Oh God – they’re at it again!

I lose patience. This week astronomers announced they had found water on another planet. It’s a very important discovery, they tell us. We’re going to learn a lot.

Like… how to construct a shower that runs at a constant temperature without wild, genital‑numbing fluctuations; or how to keep next door’s cat from peeing on the geraniums.

No? Silly me.         

They don’t actually tell us what we’re going to learn that’s so important. They probably have some problems with that – because this planet they’re talking about it 63 light years away, or in real terms, 598,500,000,000,000 kilometres.

Pioneer 10, the rocket that was shot off to Jupiter, reached 51,840km/h. This means that if we all piled into the fastest machine on the planet (assuming it could handle the payload of six billion people) we could be there in 1,317,938 years.

Naturally, say the astronomers, we’re not planning to go there. What’s so exciting is that if we can spot water on this one, we can spot water on planets that are closer and that we can reach in more reasonable time frames…

They don’t define ‘more reasonable’. I’ve already written and told them that in my case that would be three hours, otherwise I’ll be desperate for a wee.

But what are they thinking of! If I were one of these astronomers I’d consider it my duty for the protection of the entire universe to chuck this knowledge in the duck pond.

We already have a planet with water on it – and we can’t even manage that. We have climate change, drought, water shortages and it’s getting worse. Are we really suggesting that the solution is to go somewhere else that’s handy, to stuff up things there, too!

(And by the way, we don’t have a water shortage. There’s exactly the same amount of water on the planet that there was when dinosaurs were drinking it – we just don’t have it in the right places, is all).

And forgetting about the incredibly exciting news that somewhere wildly beyond our comprehension there is another place with water, why are we doing this?

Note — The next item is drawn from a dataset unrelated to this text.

| Crystal | System | Method | Minimum Si-Rh distance [Å] | Si solute Bader net charge [e] | Grain boundary expansion relative to the clean boundary, measured along the boundary normal [Å] |
|---|---|---|---|---|---|
| Si at the Σ3 (111)[1-10] symmetric tilt grain boundary (coherent twin) in fcc Rh | substituting for Rh, 3.2 solute atoms per nm² | r2SCAN meta-GGA | 2.63 | 0.65 | -0.03 |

People are dying for lack of water on the planet we’ve got. Isn’t that a more pressing need?

I’d have a lot more time for astronomers if they could tell me how to stop hair growing in my ears, or how to retrieve the 20-cent piece that has slipped between the gearbox console and the driver’s seat in every car in the world.

Yes, I probably sound like a Philistine, but really… just because a group of people with the same kind of nerd factor as trainspotters and eggcup collectors are excited about it, it doesn’t mean I have to be.

What’s more, I’m sceptical. How can they be sure? Did a drop fall on their head? Of course not.

They’re sure because the presence of this water made starlight wobble, and water is the only thing that can do that. They make this claim despite the fact that this is the first time it’s ever happened, so how do they know?

I know and you know that there are many more natural laws out there than the few we know about.

The 20-cent piece in the car is one. A know-it-all scientist would probably say… “Someone dropped it.”

In every car in the world? Not a chance. The fact is: we don’t have to know everything. The fact is: we are never in our wildest dreams going to know everything. For any other planet within striking distance that’s a very good thing. Otherwise we’d go and live on it, and we haven’t learned how to live on this one yet.